From Syria to Africa and Haiti, through the Americas and from the Great March for Jobs and Freedom on Washington, to this space, music, like it’s counterpart, silence,

creates a space in which we meet God.


If you are one who has gathered to sing with someone facing death, you know the power of this. There can be no better prayer or sendoff, than to summon the best of past shared times, to be present when words fail, than to sing familiar songs – gentle or raucous- through tears or giggles.


We sing what we believe: that God is our safe home; that life is our gift;

that love is our birthright and our reason to live, to work, to witness, and to birth children.

Painfully and recently too often we sing to commend our loved ones into the fullest embrace of God’s Mercy.

The Beatitudes tell us not to avoid mourning nor those who mourn, because sitting with the mystery of death gives us access to God’s mercy in ways otherwise unfathomable.

Today we place ourselves and our beloved dead in that Communion of Saints bursting barriers of time and space, and We are One.


Whenever start a song to welcome, to calm our fears and one another, in gratitude for the lives and witness of those who precede us, to exclaim in awe for the moment, or for the planet, we are given courage to keep going and express our commitment to each other.


The Saints’ singing isn’t put off for some future, high heavens revelations image.

We sing God’s praise though we mourn, and as we fight for justice.
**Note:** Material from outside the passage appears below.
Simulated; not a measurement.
{"formula": "Ga2Te5", "space_group": "I4/m", "property": "point defect", "of": {"defect": "As on Te's site", "site": ["Te", "8h", 0.1855, 0.3303, 0]}, "method": {"name": "HSE06 supercell at one k-point, with the atoms held where r²SCAN+rVV10 left them after a search in PBEsol, and corrected for its size", "program": "VASP 6.6.1, with our DFT code for the band gap and the permittivities, and pydefect 0.10.1 for the correction", "known_error": "Only two deep acceptors' levels were checked, which were 0.06 and 0.13 eV deeper than measured."}, "notes": ["Charges from +1 to −1 were calculated, in a supercell of 56 atoms whose images lie 13.2 Å apart. There, at one mean-value k-point, away from Γ, VASP relaxed seven defect structures with PBEsol, and then, with r²SCAN+rVV10, the best at each charge that the defect held. A relaxation stops, often at its first step in the second functional, once it is predicted to gain under 4 meV more in the first or 8 meV in the second, and that gain is counted. One that runs out of steps may have up to 50 meV left. The size correction (after Kumagai and Oba) uses a static permittivity of 13 to 27 by axis. Of two sites it is on the one that is lowest at a charge of −1, by 0.33 eV in PBEsol. Its other charges were started only there, and on another site its levels may differ.", "Only the nearest neighbours are listed, so longer bonds may be left out.", "The remaining notes are on the crystal's structure and ground state.", "Without spin–orbit coupling, a narrow gap in r²SCAN+rVV10 of a compound of Sb, Te, Hg or Tl can be too wide as well as too narrow."], "caution": "Some of these results are doubtful; see the notes after them.", "values": {"host_band_gap_eV": 1.51, "stable_charges": [0, -1], "transition_levels": [{"charges": "0/-1", "above_valence_band_eV": null, "below_conduction_band_eV": null}]}, "structure": {"cell": {"a": 8.004, "c": 6.862}, "sites": [["Ga", "4d", 0, 0.5, 0.25], ["Te", "2a", 0, 0, 0], ["Te", "8h", 0.1855, 0.3303, 0]], "relaxed_in": "r²SCAN+rVV10", "starting_structure": "a calculated one from the Materials Project"}, "ground_state": {"method": "r²SCAN+rVV10", "program": "our DFT code", "energy_above_hull_meV_per_atom": 0, "magnetic_order": "none"}, "notes_on_the_results": {"notes": ["VASP then ran HSE06 on two of the defect's structures and on the perfect cell, with the atoms held. Those are the states that were stable in r²SCAN or might become so, and the hybrid hasn't tested any other charge. The valence-band top is the perfect cell's highest level, moved by r²SCAN's step from its k-point to the true top, and the gap of 1.5 eV is HSE06's by our DFT code. These values leave out spin–orbit coupling, which narrows the ground state's gap by 0.05 eV.", "A carrier is widely spread in the hybrid. In so small a cell its exchange with itself and the size correction then make its level too deep, so that isn't settled. In our tests such acceptors came out 0.15 to 0.35 eV deeper than measured.", "As the Fermi level rises through the gap, the defect's charge goes from 0 to −1. (0/−1) isn't settled, and came out 0.18 eV above the valence-band top and 1.33 eV below the conduction-band bottom. No positive state was found to be stable in the gap.", "Counting from the valence-band top, the study from r²SCAN+rVV10's energies, in the same gap, has (0/−1) shallow, about 0.014 eV from the valence-band top by a hydrogen-like model.", "At a charge of −1, it has 2 Ga at 2.46 Å and 1 Te at 2.68 Å, where Te had 2 Ga at 2.64 Å and 1 Te at 3.03 Å. At a charge of 0, with one unpaired electron, it has 2 Ga at 2.47 Å and 1 Te at 2.68 Å, where Te had 2 Ga at 2.64 Å and 1 Te at 3.03 Å.", "At a charge of 0 a carrier has a wide orbital, which in so small a cell gains up to 0.07 eV too much by exchange with itself, so it may be bound that much less.", "The remaining notes are on the crystal's structure and ground state.", "Only estimates put some other structures of this formula higher, so one may still be lower. They rest on stored DFT results in our DFT code's r²SCAN, shifted by a fit to the scale of our DFT code's r²SCAN+rVV10. Only the shift depends on structures that a learned potential relaxed."]}, "run_times": {"this_property": ["Our DFT code, r²SCAN single point, 2 runs (7 atoms): 4 s (45 k-points) and 6 s (192 k-points) on 4 vCPUs (AMD EPYC).", "Our DFT code, r²SCAN single point with band energies, 3 runs (7 atoms): from 6 s (45 k-points, bands at 30 k-points) to 7 s (108 k-points, bands at 4 k-points) on 4 vCPUs (AMD EPYC), summing to 20 s.", "Our DFT code, HSE06 single point with band energies (7 atoms, 4×4×4 k-mesh, bands at 3 k-points): 37 s on 16 vCPUs (AMD EPYC).", "Our DFT code, r²SCAN DFPT Γ-point phonons, permittivity and Born charges with their ground state (7 atoms, 96 k-points, 7×7×7 k-mesh for the density and further k-points of its own for the field's response): 48 s on 16 vCPUs (AMD EPYC).", "pydefect, finite-size charge corrections, 7 runs: 2 to 3 s each on 4 vCPUs, summing to 16 s.", "Its runs, timed or not, include those on the perfect crystal, and the semilocal search for the defect's structures."]}}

We might quietly sing in consolation or boldly in the street,  sweetly around a shared table in our own home, and in solidarities that cross the globe.

As our singing itself brings joy, so it helps birth the kingdom of God.


TODAY the Throngs in White, that glorious Communion, increases in number and joy as we baptize William into our faith community. Take a moment to ponder the pledge we each make when we assent to witness to and support him and his family on their way. We step up, not a cell of resisters in hiding, but a public and increasingly fearless assembly proclaiming our freedom and seeking our full humanity in Jesus Christ.


This week, consider using the Beatitudes with some familiar tune in your own prayer times. Make these simple reminders of where God dwells an accessible file in your prayer folder. Ponder them on your commute; paste them on the mirror in your home, to remember this:

God dwells fully with those whose poverty of spirit, whose loss and grief, whose public witness for justice makes them vulnerable and who cultivate mercy in their lives.


Let us stay close to those precious of God. If you don’t know where they dwell, take a moment of silence to get oriented. We have the Beatitudes as our coordinates, for your Mapquest or GPS. Stay alert in your search!  God’s beloved are out there, and will help us find our Way to Jesus.


For right now, we sing our way to the Baptismal font and renew with William and his family and godparents this Journey we share. Peace be the Way!